Securities and Exchange Commission
39 S.E.C. 902 (1960)

  • Written by Sharon Feldman, JD

Facts

Reynolds & Co. (defendant) was a registered broker-dealer and a member of the National Association of Securities Dealers (NASD) and the New York Stock Exchange. Patrick Coleman (defendant), a salesman in Reynolds’s Carmel office, had trading discretion over four customer accounts. Coleman did not obtain required written authorizations from two customers, effected transactions without the required initialing and approval of a partner, and overtraded the four accounts. William Rice (defendant), Reynolds’s West Coast managing partner and San Francisco branch manager, knew that Coleman traded without approvals. Rice directed that written authorizations be obtained but did not direct monitoring of Coleman’s accounts or initial or approve transactions. Rice and Carmel co-manager Wilfred Aldous (defendant) agreed that trading volumes were unimportant if the accounts were making money. All four accounts sustained losses while generating commissions. In Reynolds’s Chicago office, an employee made unauthorized customer trades and forged customers’ names for over a year.

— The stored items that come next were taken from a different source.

* BaMgCu2 [R-3m, #166], Ga(Mg) center, 1 of 8 replaced: PET-OMAD-S (machine-learned potential) substitutional energy -0.68 eV
* Ti3AlC2 [P63/mmc, #194], Pt(Al) center, 1 of 8 replaced: optB88-vdW (remark: doubtful: it includes the strain energy of another functional's geometry) substitutional energy -0.38 eV
* TaNbRu5Co [P4/mmm, #123], Fe(Co) center, 1 of 4 replaced: PET-OMat-S (machine-learned potential) substitutional energy 0.17 eV
* Sc4CoAl3 [P4/mmm, #123], Ru(Co) center, 1 of 4 replaced: vdW-DF2 (remark: doubtful: it includes the strain energy of another functional's geometry) substitutional energy -0.71 eV
* Cs2Ba3Cu2Sb2S10 [P-1, #2], Te(S) center (site 1 of 5), 1 of 20 replaced: SevenNet-0 (machine-learned potential) substitutional energy 0.56 eV
* Ti2VMo2 [R-3m, #166], Hf(Ti) center, 1 of 14 replaced: DFT-HSE06 substitutional energy 0.49 eV
* Ca2N [R-3m], P substituting for N, 1 in 16: DFT-PBEsol substitutional energy 0.64 eV
* Y4TaN5 [I4, #79], As(N) center (6-fold site), 1 of 20 replaced: MACE-MPA-0 (machine-learned potential) substitutional energy 3.13 eV
* TaWMo2Se8 [Cm, #8], Nb(Mo) center (site 1 of 2), 1 of 4 replaced: rVV10 substitutional energy -0.57 eV
* VPt3Se5Te3 [P3m1, #156], S(Te) center (site 2 of 3), 1 of 9 replaced: r2SCAN+D3(BJ) substitutional energy -0.22 eV
* Cu2CdSnSTe3 [Cm, #8], Bi(Te) center (site 2 of 2), 1 of 12 replaced: DFT-HSE06 (remark: doubtful: a missing or small moment may come from starting with too little spin, or none) substitutional energy 1.62 eV
* IrAsTe [P213, #198], Sb(As) center, 1 of 8 replaced: rSCAN (remark: doubtful: it includes the strain energy of another functional's geometry) substitutional energy 0.35 eV
* famatinite Cu3SbS4 [I-42m], Cd substituting for Sb, 1 in 4: DFT-PBEsol substitutional energy -0.29 eV
* A15 V3Al, In(Al) center, 1 of 8 replaced: DFT-PBEsol substitutional energy 0.87 eV
* Heusler VNi2Ga, W(V) center, 1 of 8 replaced: DFT-r2SCAN substitutional energy 1.12 eV
* TiP-type MoC, In(Mo) center (site 1 of 2), 1 of 16 replaced: optB88-vdW (remark: doubtful: it includes the strain energy of another functional's geometry) substitutional energy 5.50 eV
* W3Si5C8 [Pm, #6], Ge(C) center (site 7 of 8), 1 of 16 replaced: DFT-HSE06 substitutional energy 1.55 eV
* NaPd3Ge2 [Imma, #74], Pt(Pd) center (site 2 of 2), 1 of 18 replaced: DFT-PBEsol substitutional energy 0.01 eV
* TaPd6Te [P4/mmm, #123], Pt(Pd) center (next to 8 Pd and 4 Ta), 1 of 24 replaced: DFT-PBEsol substitutional energy -0.26 eV
* Ra2YOsO6 [Fm-3m, #225], Se(O) center, 1 of 18 replaced: DFT-r2SCAN (remark: not the ground state) substitutional energy 4.76 eV
* ordered WGe0.5Si1.5 [P21/m, #11], Al(Ge) center, 1 of 4 replaced: PET-OMat-S (machine-learned potential) substitutional energy -0.62 eV
* Sc10Ge4N3 [I4/mmm], C substituting for N (site 1 of 2), 1 in 6: optB88-vdW (remark: doubtful: it includes the strain energy of another functional's geometry) substitutional energy 2.22 eV
* ordered GaAs0.75Sb0.25 [Pmm2, #25], Ge(As) center (site 1 of 2), 1 of 12 replaced: PBEsol+D3(BJ) (remark: doubtful: it includes the strain energy of another functional's geometry) substitutional energy 0.79 eV
* Ta2Co [I4/mcm, #140], Mg(Co) center, 1 of 8 replaced: DFT-r2SCAN substitutional energy 3.05 eV
* V3Ru5 [Pbam, #55], Hf(V) center (8-fold site), 1 of 12 replaced: r2SCAN+rVV10 (remark: doubtful: it includes the strain energy of another functional's geometry) substitutional energy 0.44 eV
* RbKCuAs [P21/m], Ba substituting for Rb, 1 in 8: DFT-PBEsol substitutional energy 0.00 eV
* Sr3Ni4Cu4 [I-42m, #121], Y(Sr) center, 1 of 9 replaced: DFT-HSE06 substitutional energy -0.62 eV
* Cr3GaC2 [P63/mmc, #194], Mo(Cr) center (6-fold site), 1 of 24 replaced: DFT-r2SCAN (remark: doubtful) substitutional energy -0.24 eV
* Cd3HgS3Se [Cm], Ga substituting for Hg, 1 in 4: MACE-MPA-0 (machine-learned potential) substitutional energy -0.77 eV
* Nb3WSeTe7 [Cm, #8], Sb(Nb) center (site 2 of 3), 1 of 9 replaced: SevenNet-0 (machine-learned potential) (remark: doubtful: it includes the strain energy of another functional's geometry) substitutional energy 2.13 eV
* Au2Sn2Sb [Cmc21], Si substituting for Sn (next to 3 Au and 1 Sb), 1 in 12: DFT-HSE06 (remark: doubtful: it includes the strain energy of another functional's geometry) substitutional energy 0.50 eV
* LaRh3 [C2/m, #12], Pt(Rh) center (site 3 of 3), 1 of 27 replaced: r2SCAN+D3(BJ)-ATM substitutional energy -0.83 eV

When Mg2GeO4 (Pnma) is measured, the bulk modulus is 124.6 GPa (powder, synchrotron XRD in a diamond-anvil cell).
Q: What does r²SCAN+U give for olivine magnesium orthogermanate?
A: The bulk elastic modulus is 123 GPa.

Q: What does rev-vdW-DF2 give for chlorine (Cmce, orthorhombic)?
A: The formation enthalpy is -0.2 eV per atom.

Task: estimate the PBEsol result for a DyB2C2(101) slab (P4/mbm, tetragonal).
Answer: work function 2.9 eV

Q: What does r2SCAN give for LaScTeO6 (P312)?
A: The bulk elastic modulus is 135 GPa.

Q: What does r²SCANh give for ZnAlAsS (Pmn2_1, orthorhombic)?
A: The clamped-ion dielectric permittivity ε(∞) is 6.51, the frequency of the softest optical mode at the Brillouin-zone center is 81 cm-1 and the maximum zone-center phonon frequency with LO-TO splitting is 430 cm-1.

Q: What does r²SCAN+U give for Ta2VO6 (P42/mnm)?
A: The theoretical lowest direct bandgap is 0.87 eV.

Q: What does the bands' velocities (r²SCAN, with PBEsol's spin-orbit correction) give for K3LiAu8 (R3m, rhombohedral)?
A: The r2SCAN plasma frequency is 4.53 eV.

Q: What does r²SCAN+rVV10 give for Rb2Al2Sb2O7 (P-3m1, trigonal)?
A: The shear modulus is 28 GPa and the E is 71 GPa.

Task: estimate the r²SCAN+rVV10 result for InGa7Bi8 (F-43m, cubic).
Answer: phonon MFP at 50% of cumulative κ_L at 300 K from the Boltzmann transport equation with r2SCAN 254.8 nm, relative weight of four-phonon processes in the scattering of heat-conducting phonons at 300 K (r2SCAN Boltzmann transport) 44.3 % and gain in phonon thermal conductivity at 300 K on removing isotope scattering (r2SCAN with a dispersion correction) 0.36 %

Task: estimate the the Boltzmann equation for a metal (r²SCAN, scaled by Ziman's formula, with PBEsol's spin-orbit correction) result for Y2CuSn6 (Cmmm, orthorhombic).
Answer: phonon contribution to the resistivity at 77 K from Ziman's formula with the r2SCAN functional and any spin-orbit coupling (SOC) correction 4.08 μΩ·cm

Task: estimate the PBEsol, with HSE06's band energies result for arsenopyrite-type RuSbS.
Answer: share of electron resistivity from LA and TA phonon scattering (nearest 5%) 10 %, electron momentum relaxation time 21 fs, μ_e (best axis, full e–ph matrix elements) 30 cm2/V·s, magnitude of the Seebeck coefficient at an electron concentration of 10¹⁸ cm⁻³ in that model 530 uV/K, HSE06 electron DOS effective mass 2.07 m_0 and hole transport lifetime τ_tr 59 fs

Task: estimate the r2SCAN result for Nb6GeC3 (P2_1/m, monoclinic).
Answer: ratio of the second-largest to the largest principal plasma energy 0.88, flat-surface solar absorptance 42 %, T_vis (daylight, 10 nm thick film) 20 %, quasi-static Q_LSPR (−ε_1/ε_2) at 633 nm 0.00, reflectance R at λ = 633 nm 55 % and reflectance difference between polarizations at 633 nm 3 points

Task: estimate the r2SCAN result for Ho4Zr3O12 (P-1, triclinic).
Answer: D_calc 7.53 g/cm3 and formation energy ΔE_cp relative to the most competing phases -36 meV per atom

Task: estimate the HSE06 result for Ba2Tm2Zn8O13 (Cm, monoclinic) (remark: 4f levels left out).
Answer: theoretical lowest direct bandgap 3.19 eV and theoretical fundamental gap including spin–orbit effects 3.19 eV

Task: estimate the r²SCANh result for ScV2O6 (Cm, monoclinic).
Answer: largest atom-resolved magnetic moment 0.70 μB, J_s 0.00 T and energy of the lowest non-ferromagnetic order relative to the ferromagnetic state -21 meV per magnetic atom

Task: estimate the r2SCAN result for a Hf2Ta2Al3(21-30) slab (P6/mmm, hexagonal).
Answer: surface energy σ 2.3 J m⁻²

Task: estimate the r2SCAN result for a Pr2Rh2Cu(131) slab (Cmce, orthorhombic).
Answer: work function 3.2 eV

Q: What does Boltzmann equation in the hybrid HSE06 give for CdRuO4 (P2/c, monoclinic) (temperature: 300) (remark: without scattering by spins)?
A: The orientationally averaged κ_ph at T = 300 K from the BTE with HSE06 force constants is 2.87 W m⁻¹ K⁻¹, the κ_L along the lowest-κ direction at 300 K (HSE06, BTE) is 1.68 W m⁻¹ K⁻¹ and the max/min LTC anisotropy at 300 K (DFT-HSE06 + BTE) is 2.57.

Task: estimate the Ziman's formula (on r²SCAN's electron-phonon coupling, with PBEsol's spin-orbit correction) result for Th2CuC2 (I4/mmm, tetragonal) (spin-orbit: if heavy).
Answer: phonon-limited TCR at 300 K (r2SCAN, including any SOC correction) 0.421 % per K

Q: What does r2SCAN give for Cu2CdSn3S8 (R-3m, rhombohedral)?
A: The mean atomic volume is 22 A^3/atom.

Task: estimate the r²SCAN+DMFT at 600 K with a fixed double counting result for Co3Ge2 (Pmma, orthorhombic).
Answer: relative resistivity variation (assumed scattering rate 1/τ → 0.1/τ) 51 %

Q: What does r²SCAN+rVV10 give for Sr6Nb7O21 (R-3, rhombohedral)?
A: The D_calc is 5.58 g/cm3, the formation energy ΔE_cp relative to the most competing phases is 1 meV per atom, the cohesive energy E_c is 6.67 eV per atom and the Fermi-level density of states is 0.22 per eV per atom.

Experiment gives CaSi2 (C12, R-3m) a density of 2.5 g/cm³.
Task: estimate the rev-vdW-DF2 result for 3R-calcium disilicide (R-3m, rhombohedral).
Answer: D_calc 2.40 g/cm3, formation energy ΔE_cp relative to the most competing phases -16 meV per atom and Fermi-level density of states 0.24 per eV per atom

Q: What does r²SCAN+rVV10 give for Sr2Pd (C2/m, monoclinic)?
A: The shear modulus is 12 GPa and the E is 31 GPa.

Branch manager Robert Whittaker, employee Elmer Stefany, and partner John White (defendants) knew of circumstances that should have resulted in detection of the misconduct. In Berkeley, assistant manager Wesley Roland (defendant) and other employees made false and misleading statements to induce customers to purchase speculative stocks despite Reynolds’s policy against encouraging speculative investments. Roland failed to tell customers that he was selling his shares and withheld execution of customer buy orders until conduct by Reynolds employees caused the market price to rise. Manager Wilson Dodd (defendant) knew about the speculative-stock recommendations, did not examine the sales literature, and allowed Roland to negotiate trades with other dealers directly by telephone. In Minneapolis, a salesman was given checks drawn on customers’ accounts, permitting misappropriation of customer funds. The Securities and Exchange Commission (plaintiff) instituted proceedings to determine whether to revoke Reynolds’s broker-dealer registration; suspend or expel Reynolds from membership in the NASD or national securities exchanges; and find that Rice, White, Whitaker, Dodd, Aldous, Roland, Stefany, and Coleman (the named individuals) were a cause of any revocation, suspension, or expulsion order.

Rule of Law

Issue

Holding and Reasoning ()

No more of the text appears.